Assignment:
Please retype the listing below, matching every line exactly.

── Supplied information

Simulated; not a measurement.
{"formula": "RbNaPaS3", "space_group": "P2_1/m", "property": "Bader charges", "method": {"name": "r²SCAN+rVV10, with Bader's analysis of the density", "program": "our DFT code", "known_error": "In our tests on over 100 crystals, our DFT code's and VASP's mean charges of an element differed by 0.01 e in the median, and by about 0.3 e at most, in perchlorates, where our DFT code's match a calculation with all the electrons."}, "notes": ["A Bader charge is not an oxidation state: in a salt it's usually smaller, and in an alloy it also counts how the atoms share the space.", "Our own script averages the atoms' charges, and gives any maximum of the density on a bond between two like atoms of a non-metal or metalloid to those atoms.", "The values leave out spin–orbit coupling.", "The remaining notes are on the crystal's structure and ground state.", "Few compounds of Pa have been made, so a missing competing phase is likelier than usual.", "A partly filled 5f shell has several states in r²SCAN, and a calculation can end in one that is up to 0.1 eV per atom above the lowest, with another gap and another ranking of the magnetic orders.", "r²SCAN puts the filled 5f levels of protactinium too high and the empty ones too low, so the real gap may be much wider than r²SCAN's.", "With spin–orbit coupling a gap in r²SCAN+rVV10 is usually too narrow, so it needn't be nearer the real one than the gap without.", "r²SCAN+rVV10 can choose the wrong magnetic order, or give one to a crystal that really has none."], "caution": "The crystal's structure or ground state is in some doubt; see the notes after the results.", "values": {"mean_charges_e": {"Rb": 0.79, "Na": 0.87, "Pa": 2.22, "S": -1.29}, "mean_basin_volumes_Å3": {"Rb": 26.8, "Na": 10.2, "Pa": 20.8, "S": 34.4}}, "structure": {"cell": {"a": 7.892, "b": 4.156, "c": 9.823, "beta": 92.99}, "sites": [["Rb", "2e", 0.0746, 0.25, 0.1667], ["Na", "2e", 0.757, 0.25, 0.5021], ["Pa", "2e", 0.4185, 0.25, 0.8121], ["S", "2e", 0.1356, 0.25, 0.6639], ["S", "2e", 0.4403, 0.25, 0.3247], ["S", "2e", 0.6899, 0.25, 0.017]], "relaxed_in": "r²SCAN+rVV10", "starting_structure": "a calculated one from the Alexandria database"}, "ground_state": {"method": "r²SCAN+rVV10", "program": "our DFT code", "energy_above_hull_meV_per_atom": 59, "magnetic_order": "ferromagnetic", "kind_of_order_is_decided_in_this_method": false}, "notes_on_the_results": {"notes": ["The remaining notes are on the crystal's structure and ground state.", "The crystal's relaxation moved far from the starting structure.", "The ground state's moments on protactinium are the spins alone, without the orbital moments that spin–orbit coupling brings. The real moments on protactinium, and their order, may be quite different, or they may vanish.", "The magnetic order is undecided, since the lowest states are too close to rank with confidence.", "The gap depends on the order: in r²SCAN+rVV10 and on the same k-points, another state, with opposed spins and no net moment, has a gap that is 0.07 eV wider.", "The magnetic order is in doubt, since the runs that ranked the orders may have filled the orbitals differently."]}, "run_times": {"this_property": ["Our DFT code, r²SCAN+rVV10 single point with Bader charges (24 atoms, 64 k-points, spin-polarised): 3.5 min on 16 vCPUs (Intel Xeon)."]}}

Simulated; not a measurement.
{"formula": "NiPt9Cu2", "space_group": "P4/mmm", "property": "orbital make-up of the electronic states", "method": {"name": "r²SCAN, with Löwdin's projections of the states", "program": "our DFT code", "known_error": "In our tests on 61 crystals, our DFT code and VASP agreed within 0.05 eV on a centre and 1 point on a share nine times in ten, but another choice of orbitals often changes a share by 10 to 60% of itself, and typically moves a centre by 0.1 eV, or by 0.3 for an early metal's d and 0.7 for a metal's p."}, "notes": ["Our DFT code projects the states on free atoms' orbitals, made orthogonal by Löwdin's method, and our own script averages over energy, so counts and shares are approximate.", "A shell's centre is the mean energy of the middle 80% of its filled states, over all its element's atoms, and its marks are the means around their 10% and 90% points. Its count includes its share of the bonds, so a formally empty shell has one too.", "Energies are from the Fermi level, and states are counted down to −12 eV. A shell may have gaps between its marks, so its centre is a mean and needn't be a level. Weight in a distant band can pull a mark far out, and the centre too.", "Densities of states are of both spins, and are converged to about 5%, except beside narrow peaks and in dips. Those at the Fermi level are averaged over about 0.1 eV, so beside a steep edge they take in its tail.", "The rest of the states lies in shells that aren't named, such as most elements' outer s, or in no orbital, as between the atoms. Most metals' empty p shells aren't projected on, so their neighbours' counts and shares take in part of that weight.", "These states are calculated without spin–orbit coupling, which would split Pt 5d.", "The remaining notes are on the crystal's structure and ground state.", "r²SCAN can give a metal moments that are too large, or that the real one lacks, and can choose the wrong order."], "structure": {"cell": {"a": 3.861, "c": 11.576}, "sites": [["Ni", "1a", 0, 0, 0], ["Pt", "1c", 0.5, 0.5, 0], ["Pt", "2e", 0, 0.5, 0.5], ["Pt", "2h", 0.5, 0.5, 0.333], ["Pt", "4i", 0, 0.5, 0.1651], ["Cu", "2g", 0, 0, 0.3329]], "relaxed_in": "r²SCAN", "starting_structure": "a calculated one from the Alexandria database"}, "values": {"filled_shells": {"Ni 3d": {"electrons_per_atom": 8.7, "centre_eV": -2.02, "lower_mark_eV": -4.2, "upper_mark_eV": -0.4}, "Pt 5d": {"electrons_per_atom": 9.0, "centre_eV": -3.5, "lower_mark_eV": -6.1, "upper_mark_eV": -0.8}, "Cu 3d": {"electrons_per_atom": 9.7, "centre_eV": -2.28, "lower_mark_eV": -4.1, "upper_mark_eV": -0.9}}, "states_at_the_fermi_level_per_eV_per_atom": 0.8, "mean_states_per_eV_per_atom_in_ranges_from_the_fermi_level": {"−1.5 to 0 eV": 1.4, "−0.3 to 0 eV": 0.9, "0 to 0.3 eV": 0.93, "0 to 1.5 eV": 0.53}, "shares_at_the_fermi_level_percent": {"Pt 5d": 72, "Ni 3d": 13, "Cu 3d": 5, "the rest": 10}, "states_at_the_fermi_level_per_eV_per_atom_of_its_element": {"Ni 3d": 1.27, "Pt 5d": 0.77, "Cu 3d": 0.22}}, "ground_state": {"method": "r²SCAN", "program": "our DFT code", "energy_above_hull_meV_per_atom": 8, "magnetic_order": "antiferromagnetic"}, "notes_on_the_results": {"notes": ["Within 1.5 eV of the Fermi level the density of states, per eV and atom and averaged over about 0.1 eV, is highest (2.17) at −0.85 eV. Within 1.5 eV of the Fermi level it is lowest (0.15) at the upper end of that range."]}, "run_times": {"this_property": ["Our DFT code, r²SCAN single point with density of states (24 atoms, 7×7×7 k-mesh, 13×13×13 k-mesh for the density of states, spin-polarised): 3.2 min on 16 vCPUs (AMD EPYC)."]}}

────

Result of this exercise:
Simulated; not a measurement.
{"formula": "RbNaPaS3", "space_group": "P2_1/m", "property": "Bader charges", "method": {"name": "r²SCAN+rVV10, with Bader's analysis of the density", "program": "our DFT code", "known_error": "In our tests on over 100 crystals, our DFT code's and VASP's mean charges of an element differed by 0.01 e in the median, and by about 0.3 e at most, in perchlorates, where our DFT code's match a calculation with all the electrons."}, "notes": ["A Bader charge is not an oxidation state: in a salt it's usually smaller, and in an alloy it also counts how the atoms share the space.", "Our own script averages the atoms' charges, and gives any maximum of the density on a bond between two like atoms of a non-metal or metalloid to those atoms.", "The values leave out spin–orbit coupling.", "The remaining notes are on the crystal's structure and ground state.", "Few compounds of Pa have been made, so a missing competing phase is likelier than usual.", "A partly filled 5f shell has several states in r²SCAN, and a calculation can end in one that is up to 0.1 eV per atom above the lowest, with another gap and another ranking of the magnetic orders.", "r²SCAN puts the filled 5f levels of protactinium too high and the empty ones too low, so the real gap may be much wider than r²SCAN's.", "With spin–orbit coupling a gap in r²SCAN+rVV10 is usually too narrow, so it needn't be nearer the real one than the gap without.", "r²SCAN+rVV10 can choose the wrong magnetic order, or give one to a crystal that really has none."], "caution": "The crystal's structure or ground state is in some doubt; see the notes after the results.", "values": {"mean_charges_e": {"Rb": 0.79, "Na": 0.87, "Pa": 2.22, "S": -1.29}, "mean_basin_volumes_Å3": {"Rb": 26.8, "Na": 10.2, "Pa": 20.8, "S": 34.4}}, "structure": {"cell": {"a": 7.892, "b": 4.156, "c": 9.823, "beta": 92.99}, "sites": [["Rb", "2e", 0.0746, 0.25, 0.1667], ["Na", "2e", 0.757, 0.25, 0.5021], ["Pa", "2e", 0.4185, 0.25, 0.8121], ["S", "2e", 0.1356, 0.25, 0.6639], ["S", "2e", 0.4403, 0.25, 0.3247], ["S", "2e", 0.6899, 0.25, 0.017]], "relaxed_in": "r²SCAN+rVV10", "starting_structure": "a calculated one from the Alexandria database"}, "ground_state": {"method": "r²SCAN+rVV10", "program": "our DFT code", "energy_above_hull_meV_per_atom": 59, "magnetic_order": "ferromagnetic", "kind_of_order_is_decided_in_this_method": false}, "notes_on_the_results": {"notes": ["The remaining notes are on the crystal's structure and ground state.", "The crystal's relaxation moved far from the starting structure.", "The ground state's moments on protactinium are the spins alone, without the orbital moments that spin–orbit coupling brings. The real moments on protactinium, and their order, may be quite different, or they may vanish.", "The magnetic order is undecided, since the lowest states are too close to rank with confidence.", "The gap depends on the order: in r²SCAN+rVV10 and on the same k-points, another state, with opposed spins and no net moment, has a gap that is 0.07 eV wider.", "The magnetic order is in doubt, since the runs that ranked the orders may have filled the orbitals differently."]}, "run_times": {"this_property": ["Our DFT code, r²SCAN+rVV10 single point with Bader charges (24 atoms, 64 k-points, spin-polarised): 3.5 min on 16 vCPUs (Intel Xeon)."]}}

Simulated; not a measurement.
{"formula": "NiPt9Cu2", "space_group": "P4/mmm", "property": "orbital make-up of the electronic states", "method": {"name": "r²SCAN, with Löwdin's projections of the states", "program": "our DFT code", "known_error": "In our tests on 61 crystals, our DFT code and VASP agreed within 0.05 eV on a centre and 1 point on a share nine times in ten, but another choice of orbitals often changes a share by 10 to 60% of itself, and typically moves a centre by 0.1 eV, or by 0.3 for an early metal's d and 0.7 for a metal's p."}, "notes": ["Our DFT code projects the states on free atoms' orbitals, made orthogonal by Löwdin's method, and our own script averages over energy, so counts and shares are approximate.", "A shell's centre is the mean energy of the middle 80% of its filled states, over all its element's atoms, and its marks are the means around their 10% and 90% points. Its count includes its share of the bonds, so a formally empty shell has one too.", "Energies are from the Fermi level, and states are counted down to −12 eV. A shell may have gaps between its marks, so its centre is a mean and needn't be a level. Weight in a distant band can pull a mark far out, and the centre too.", "Densities of states are of both spins, and are converged to about 5%, except beside narrow peaks and in dips. Those at the Fermi level are averaged over about 0.1 eV, so beside a steep edge they take in its tail.", "The rest of the states lies in shells that aren't named, such as most elements' outer s, or in no orbital, as between the atoms. Most metals' empty p shells aren't projected on, so their neighbours' counts and shares take in part of that weight.", "These states are calculated without spin–orbit coupling, which would split Pt 5d.", "The remaining notes are on the crystal's structure and ground state.", "r²SCAN can give a metal moments that are too large, or that the real one lacks, and can choose the wrong order."], "structure": {"cell": {"a": 3.861, "c": 11.576}, "sites": [["Ni", "1a", 0, 0, 0], ["Pt", "1c", 0.5, 0.5, 0], ["Pt", "2e", 0, 0.5, 0.5], ["Pt", "2h", 0.5, 0.5, 0.333], ["Pt", "4i", 0, 0.5, 0.1651], ["Cu", "2g", 0, 0, 0.3329]], "relaxed_in": "r²SCAN", "starting_structure": "a calculated one from the Alexandria database"}, "values": {"filled_shells": {"Ni 3d": {"electrons_per_atom": 8.7, "centre_eV": -2.02, "lower_mark_eV": -4.2, "upper_mark_eV": -0.4}, "Pt 5d": {"electrons_per_atom": 9.0, "centre_eV": -3.5, "lower_mark_eV": -6.1, "upper_mark_eV": -0.8}, "Cu 3d": {"electrons_per_atom": 9.7, "centre_eV": -2.28, "lower_mark_eV": -4.1, "upper_mark_eV": -0.9}}, "states_at_the_fermi_level_per_eV_per_atom": 0.8, "mean_states_per_eV_per_atom_in_ranges_from_the_fermi_level": {"−1.5 to 0 eV": 1.4, "−0.3 to 0 eV": 0.9, "0 to 0.3 eV": 0.93, "0 to 1.5 eV": 0.53}, "shares_at_the_fermi_level_percent": {"Pt 5d": 72, "Ni 3d": 13, "Cu 3d": 5, "the rest": 10}, "states_at_the_fermi_level_per_eV_per_atom_of_its_element": {"Ni 3d": 1.27, "Pt 5d": 0.77, "Cu 3d": 0.22}}, "ground_state": {"method": "r²SCAN", "program": "our DFT code", "energy_above_hull_meV_per_atom": 8, "magnetic_order": "antiferromagnetic"}, "notes_on_the_results": {"notes": ["Within 1.5 eV of the Fermi level the density of states, per eV and atom and averaged over about 0.1 eV, is highest (2.17) at −0.85 eV. Within 1.5 eV of the Fermi level it is lowest (0.15) at the upper end of that range."]}, "run_times": {"this_property": ["Our DFT code, r²SCAN single point with density of states (24 atoms, 7×7×7 k-mesh, 13×13×13 k-mesh for the density of states, spin-polarised): 3.2 min on 16 vCPUs (AMD EPYC)."]}}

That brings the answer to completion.